House Speaker Rick Thompson and Senate President Earl Ray Tomblin authorized a select committee's request last week to study social worker safety throughout the course of the West Virginia Legislature's interim meetings.
Interim committees meet three days a month when the Legislature is not in session. The Select Committee on Children, Juveniles and Other Issues will study social worker safety.
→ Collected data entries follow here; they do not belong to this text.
* SrAu2P in #119: r2SCAN near-Fermi-level density of states (DOS, window half-width ≈ 0.2 eV) 0.461 states/eV per atom, mean Fermi velocity ⟨vF⟩ 4.129 10⁵ m/s, direction-averaged Drude plasma frequency 3.321 eV, unscreened plasma energy in the basal plane 2.812 eV, bare c-axis plasma frequency ωp,c 4.156 eV, mean ρ0 × λ over crystal directions 20.45 10⁻¹⁶ Ω m²
* Ag2SnGeTe4 in Fmm2: PBEsol+D3(BJ) near-Fermi-level density of states (DOS, window half-width ≈ 0.2 eV) 0.115 states/eV per atom
* Ta2N in P-31m: r2SCAN near-Fermi-level density of states (DOS, window half-width ≈ 0.2 eV) 0.309 states/eV per atom
* Pt2Pd3 in #139, (110)-plane biaxial strain: +1%: r²SCAN-L near-Fermi-level density of states (DOS, window half-width ≈ 0.2 eV) 2.019 states/eV per atom, E_strained − E_unstrained 1.304 meV per atom, direction-averaged in-plane stress σip (positive for tension) 1.342 GPa
* OsO2 (osmium dioxide) in #136, sheared by +5.4% between the [110] and [001] axes: r²SCAN+SOC near-Fermi-level density of states (DOS, window half-width ≈ 0.2 eV) 0.397 states/eV per atom, E_strained − E_unstrained 10.82 meV per atom, shear stress τ 6.012 GPa
* Rh2Al3 in I4/mmm: PBEsol near-Fermi-level density of states (DOS, window half-width ≈ 0.2 eV) 0.558 states/eV per atom, direction-averaged Drude plasma frequency 4.287 eV, unscreened plasma energy in the basal plane 4.944 eV, bare c-axis plasma frequency ωp,c 2.502 eV, mean ρ0 × λ over crystal directions 11.08 10⁻¹⁶ Ω m², ρλ perpendicular to the c-axis 8.373 10⁻¹⁶ Ω m²
* CuPd5As in #123: optB88-vdW near-Fermi-level density of states (DOS, window half-width ≈ 0.2 eV) 0.534 states/eV per atom
* ordered Hf0.5Ti1.5Cu in #99: HSE06 near-Fermi-level density of states (DOS, window half-width ≈ 0.2 eV) 0.353 states/eV per atom
* Sc3NiAl3Si2 in P-62m: rSCAN near-Fermi-level density of states (DOS, window half-width ≈ 0.2 eV) 0.414 states/eV per atom
* NbPd2Cu in #123: MGGAC near-Fermi-level density of states (DOS, window half-width ≈ 0.2 eV) 1.775 states/eV per atom, mean Fermi velocity ⟨vF⟩ 2.098 10⁵ m/s
* CrMn2Si in #225, in the WMn2Si lattice: PBEsol+SOC (remark: doubtful) near-Fermi-level density of states (DOS, window half-width ≈ 0.2 eV) 1.084 states/eV per atom, maximum atom-resolved spin moment 0.921 μ_B, max. abs. orbital moment on a single atom 0.013 μ_B
* BaAl2Ga2 in #139: LDA near-Fermi-level density of states (DOS, window half-width ≈ 0.2 eV) 0.249 states/eV per atom
* ZrNbCu2Si4 in #99: r²SCAN+SOC near-Fermi-level density of states (DOS, window half-width ≈ 0.2 eV) 0.186 states/eV per atom
* Cu2ZnPbSe4 in I-4: optB88-vdW near-Fermi-level density of states (DOS, window half-width ≈ 0.2 eV) 0.309 states/eV per atom
* Au3ZnGa2 in P4/mmm, on the lattice of Ir3ZnGa2: HSE06 near-Fermi-level density of states (DOS, window half-width ≈ 0.2 eV) 0.167 states/eV per atom
* Sc2Ti3N4 in P-3m1: optB88-vdW (remark: doubtful) near-Fermi-level density of states (DOS, window half-width ≈ 0.2 eV) 0.445 states/eV per atom
* ordered W0.5Mo0.5Ru in #47, in the WMoPt2 lattice: PBEsol near-Fermi-level density of states (DOS, window half-width ≈ 0.2 eV) 1.218 states/eV per atom, mean Fermi velocity ⟨vF⟩ 4.334 10⁵ m/s
* MoPd4 in #87, biaxially strained by +3% in the (001) plane, cell otherwise fixed: LDA (VWN) near-Fermi-level density of states (DOS, window half-width ≈ 0.2 eV) 0.872 states/eV per atom
* Cs2NaCdF6 in #225, (001)-plane biaxial strain: +2.4%: PBEsol near-Fermi-level density of states (DOS, window half-width ≈ 0.2 eV) 0.866 states/eV per atom, E_strained − E_unstrained 3.923 meV per atom, direction-averaged in-plane stress σip (positive for tension) 1.416 GPa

It consists of 15 delegates and 11 senators, but none of whom are from Cabell or Wayne counties.
Thompson said the deaths of social worker Brenda Yeager and a woman who was fatally shot at a Taco Bell by an estranged boyfriend in Kanawha County have prompted the committee to look at social worker safety and establishing an updated registry of domestic violence protective orders.
Police believe Yeager, 51, of Hamlin, was attacked and sexually assaulted July 30 when she was scheduled to make a home visit on Mount Union Road.
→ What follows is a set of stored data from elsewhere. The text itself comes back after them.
{"formula": "hexagonal gallium sesquisulfide", "sg": "P6₁", "case": "temp. 300 K", "xc": "DFT (r2SCAN)", "frequency below which heat is carried (50%) [cm-1]": 40, "frequency below which heat is carried (90%) [cm-1]": 73}
{"formula": "Ni₂NbBO₆", "sg": "Pnma", "case": "temp. 600 K", "xc": "r2SCAN+U", "frequency below which heat is carried (50%) [cm-1]": 80, "frequency below which heat is carried (90%) [cm-1]": 167}
{"formula": "beta-gallium(III) oxide", "case": "temp. 300 K", "xc": "DFT (r2SCAN)", "frequency below which heat is carried (50%) [cm-1]": 79, "frequency below which heat is carried (90%) [cm-1]": 220}
{"formula": "MnGaIrO₆", "sg": "C2/c", "case": "temp. 300 K", "xc": "r2SCAN+U", "frequency below which heat is carried (50%) [cm-1]": 72, "frequency below which heat is carried (90%) [cm-1]": 153}
{"formula": "NiP₂S₆", "sg": "C2", "case": "temp. 600 K", "xc": "r2SCAN+rVV10", "frequency below which heat is carried (50%) [cm-1]": 52, "frequency below which heat is carried (90%) [cm-1]": 110}
{"formula": "ZrWO₄", "sg": "I4₁/amd", "case": "temp. 300 K", "xc": "r2SCAN+U", "frequency below which heat is carried (50%) [cm-1]": 100, "frequency below which heat is carried (90%) [cm-1]": 389}
{"formula": "bridgmanite (magnesium metasilicate)", "case": "temp. 600 K", "xc": "DFT (r2SCAN)", "frequency below which heat is carried (50%) [cm-1]": 134, "frequency below which heat is carried (90%) [cm-1]": 502}
{"formula": "MnCr₂Se₄", "sg": "C2/m", "case": "temp. 600 K", "xc": "DFT (r2SCAN)", "frequency below which heat is carried (50%) [cm-1]": 62, "frequency below which heat is carried (90%) [cm-1]": 129}
{"formula": "δ′-niobium mononitride", "sg": "P6₃/mmc", "case": "temp. 600 K", "xc": "DFT (r2SCAN)", "frequency below which heat is carried (50%) [cm-1]": 182, "frequency below which heat is carried (90%) [cm-1]": 236}
{"formula": "Na2PtTeO6", "sg": "P-31c", "case": "at 600 K", "xc": "DFT (r2SCAN)", "frequency below which heat is carried (50%) [cm-1]": 80, "frequency below which heat is carried (90%) [cm-1]": 145}
{"formula": "MgNiTi2O6", "sg": "R3", "case": "at 300 K", "xc": "r2SCAN+U", "frequency below which heat is carried (50%) [cm-1]": 83, "frequency below which heat is carried (90%) [cm-1]": 182}
{"formula": "PbMgF6", "sg": "R-3", "case": "at 300 K", "xc": "DFT (r2SCAN)", "frequency below which heat is carried (50%) [cm-1]": 48, "frequency below which heat is carried (90%) [cm-1]": 134}
{"formula": "Cu₃TaSe₂S₂", "sg": "Cmm2", "case": "temp. 600 K", "xc": "DFT (r2SCAN)", "frequency below which heat is carried (50%) [cm-1]": 36, "frequency below which heat is carried (90%) [cm-1]": 66}
{"formula": "Li4PbO4", "sg": "Cmcm", "case": "at 300 K", "xc": "DFT (r2SCAN)", "frequency below which heat is carried (50%) [cm-1]": 50, "frequency below which heat is carried (90%) [cm-1]": 247}
{"formula": "Mg₅VO₆", "sg": "C2/m", "case": "temp. 600 K", "xc": "r2SCAN+U", "frequency below which heat is carried (50%) [cm-1]": 146, "frequency below which heat is carried (90%) [cm-1]": 330}
{"formula": "actinium(III) oxide", "sg": "P3̄m1", "case": "temp. 300 K", "xc": "DFT (r2SCAN)", "frequency below which heat is carried (50%) [cm-1]": 53, "frequency below which heat is carried (90%) [cm-1]": 233}
{"formula": "ZrS2", "sg": "P63mc", "case": "at 300 K", "xc": "r2SCAN+rVV10", "frequency below which heat is carried (50%) [cm-1]": 53, "frequency below which heat is carried (90%) [cm-1]": 150}
{"formula": "MgS", "sg": "R3m", "case": "at 300 K", "xc": "DFT (r2SCAN)", "frequency below which heat is carried (50%) [cm-1]": 92, "frequency below which heat is carried (90%) [cm-1]": 177}
{"formula": "CuTeSeCl", "sg": "P21/c", "case": "at 300 K", "xc": "r2SCAN+rVV10", "frequency below which heat is carried (50%) [cm-1]": 25, "frequency below which heat is carried (90%) [cm-1]": 53}
{"formula": "InMoO4", "sg": "P21/c", "case": "at 600 K", "xc": "r2SCAN+U", "frequency below which heat is carried (50%) [cm-1]": 66, "frequency below which heat is carried (90%) [cm-1]": 229}
{"formula": "Li2Si2O5", "sg": "Pbcn", "case": "at 600 K", "xc": "DFT (r2SCAN)", "frequency below which heat is carried (50%) [cm-1]": 80, "frequency below which heat is carried (90%) [cm-1]": 334}
{"formula": "BiFePtO₆", "sg": "P3̄1c", "case": "temp. 600 K", "xc": "r2SCAN+U", "frequency below which heat is carried (50%) [cm-1]": 62, "frequency below which heat is carried (90%) [cm-1]": 131}
{"formula": "In₆ReO₁₂", "sg": "R3̄", "case": "temp. 300 K", "xc": "DFT (r2SCAN)", "frequency below which heat is carried (50%) [cm-1]": 56, "frequency below which heat is carried (90%) [cm-1]": 310}
{"formula": "BaTiTeO₆", "sg": "P312", "case": "temp. 300 K", "xc": "DFT (r2SCAN)", "frequency below which heat is carried (50%) [cm-1]": 60, "frequency below which heat is carried (90%) [cm-1]": 178}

Three people -- Steven Anthony Foster Jr., 23, Rosemary Forney, 22, and Steven Anthony Foster Sr., 51 -- were charged with crimes connected to Yeager's death and the disposal of her body. The younger Foster and Forney lived with their infant child at the Mount Union Road address.
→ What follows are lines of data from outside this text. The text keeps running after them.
Within r2SCAN+rVV10, orthorhombic BaSiN₂(010) covered by cubic Au(111) is found to have a shortest nearest-neighbor distance across the interface of 3.31 Å and a dipole-induced potential shift at the interface of 3.38 eV.

Within r2SCAN+rVV10, monoclinic LaVO₄(001) covered by cubic NiSi₂(111) is found to have a shortest nearest-neighbor distance across the interface of 1.68 Å and a dipole-induced potential shift at the interface of 0.54 eV.

Within r2SCAN+rVV10, Pnnm CrB4(100) on Pnma AlO2H(100) is found to have a shortest nearest-neighbor distance across the interface of 1.87 Å and a dipole-induced potential shift at the interface of 0.90 eV.

trigonal AlAsO₄(0001) covered by hexagonal TaSi₂(0001) was studied in r2SCAN+rVV10, where its shortest nearest-neighbor distance across the interface equals 1.80 Å and its dipole-induced potential shift at the interface equals 0.27 eV.

Within r2SCAN+rVV10, orthorhombic Ca₃SiO(001) covered by cubic LuMg(110) is found to have a shortest nearest-neighbor distance across the interface of 2.97 Å and a dipole-induced potential shift at the interface of 1.62 eV.

P213 PdGa(100) on C2/c LaNbO4(110) was studied in r2SCAN+rVV10, where its shortest nearest-neighbor distance across the interface equals 1.95 Å and its dipole-induced potential shift at the interface equals 1.73 eV.

Within r2SCAN+rVV10, trigonal HfS₂(0001) covered by cubic YPt₂(111) is found to have a shortest nearest-neighbor distance across the interface of 2.33 Å and a dipole-induced potential shift at the interface of -1.44 eV.

Within r2SCAN+rVV10, cubic GaN(110) covered by orthorhombic SrRuO₃(100) is found to have a shortest nearest-neighbor distance across the interface of 1.86 Å and a dipole-induced potential shift at the interface of -0.30 eV.

Within r2SCAN+rVV10, Cmcm Zr3AlN(001) on Cmc21 Ge2ON2(100) is found to have a shortest nearest-neighbor distance across the interface of 2.13 Å and a dipole-induced potential shift at the interface of -2.85 eV.

Within r2SCAN+rVV10, tetragonal AgAlS₂(101) covered by cubic Th(110) is found to have a shortest nearest-neighbor distance across the interface of 2.82 Å and a dipole-induced potential shift at the interface of -1.00 eV.

Cmcm TiSi2(010) on Fm-3m MnS(100) was studied in r2SCAN+rVV10, where its shortest nearest-neighbor distance across the interface equals 2.42 Å and its dipole-induced potential shift at the interface equals -0.43 eV.

Pm-3m Pd3Sn(110) on C2 BaTi2O5(10-1) was studied in r2SCAN+rVV10, where its shortest nearest-neighbor distance across the interface equals 2.09 Å and its dipole-induced potential shift at the interface equals 0.69 eV.

orthorhombic LaLuO₃(100) covered by cubic LaMg(110) was studied in r2SCAN+rVV10, where its shortest nearest-neighbor distance across the interface equals 2.27 Å and its dipole-induced potential shift at the interface equals 1.49 eV.

Within r2SCAN+rVV10, tetragonal HfO₂(001) covered by trigonal Ti₆O(0001) is found to have a shortest nearest-neighbor distance across the interface of 2.07 Å and a dipole-induced potential shift at the interface of 0.96 eV.

orthorhombic CaNb₂O₄(011) covered by cubic Cu(111) was studied in r2SCAN+rVV10, where its shortest nearest-neighbor distance across the interface equals 2.00 Å and its dipole-induced potential shift at the interface equals 1.61 eV.

orthorhombic RuAl₂(111) covered by cubic YSb(100) was studied in r2SCAN+rVV10, where its shortest nearest-neighbor distance across the interface equals 2.58 Å and its dipole-induced potential shift at the interface equals -0.29 eV.

hexagonal MoSe₂(0001) covered by orthorhombic NbB(001) was studied in r2SCAN+rVV10, where its shortest nearest-neighbor distance across the interface equals 2.65 Å and its dipole-induced potential shift at the interface equals -0.97 eV.

Fm-3m Au(100) on I4/mcm AgAuF4(101) was studied in r2SCAN+rVV10, where its shortest nearest-neighbor distance across the interface equals 2.18 Å and its dipole-induced potential shift at the interface equals -2.07 eV.

tetragonal CuAlSe₂(101) covered by monoclinic NbAs₂(20-1) was studied in r2SCAN+rVV10, where its shortest nearest-neighbor distance across the interface equals 2.36 Å and its dipole-induced potential shift at the interface equals 0.38 eV.

cubic MgIn₂S₄(100) covered by cubic RhSi(100) was studied in r2SCAN+rVV10, where its shortest nearest-neighbor distance across the interface equals 2.20 Å and its dipole-induced potential shift at the interface equals -0.94 eV.

Pm-3m FeNi3(100) on Pm-3m TlCl(100) was studied in r2SCAN+rVV10, where its shortest nearest-neighbor distance across the interface equals 2.78 Å and its dipole-induced potential shift at the interface equals 1.28 eV.

cubic CsH(110) covered by monoclinic MoTe₂(001) was studied in r2SCAN+rVV10, where its shortest nearest-neighbor distance across the interface equals 3.46 Å and its dipole-induced potential shift at the interface equals 1.70 eV.

cubic CdTe(100) covered by cubic TiC(100) was studied in r2SCAN+rVV10, where its shortest nearest-neighbor distance across the interface equals 2.39 Å and its dipole-induced potential shift at the interface equals -0.41 eV.

Within r2SCAN+rVV10, Fm-3m NbN(100) on F-43m GaP(110) is found to have a shortest nearest-neighbor distance across the interface of 2.58 Å and a dipole-induced potential shift at the interface of -1.85 eV.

Foster Jr. and Forney were charged with murder, and Foster Sr. was charged with third-degree arson, conspiracy and disposal of a body.
The West Virginia chapter of the National Association of Social Workers has called for legislative action since Yeager's death. It wants to see policies and staff levels that ensure social workers never go alone into potentially violent situations. The chapter also says social workers should have self-defense training and technology to ensure their safety.
The West Virginia Legislature adopted passed a bill earlier this year that increases penalties for crimes committed against state social workers and other job classifications. The bill does not apply to Yeager's case, however, because she was not a state employee, an association spokesman has said.
In 2007, the Kentucky Legislature passed the "Boni Bill" to provide $6 million to hire additional social workers and improve safety. The bill was named for social service aide Boni Frederick, who was killed in Henderson, Ky., while on a home visit in 2006.
The Kentucky law aimed to beef up security at social workers' offices, provide social workers with technology to increase safety and give employees 24-hour access to criminal records.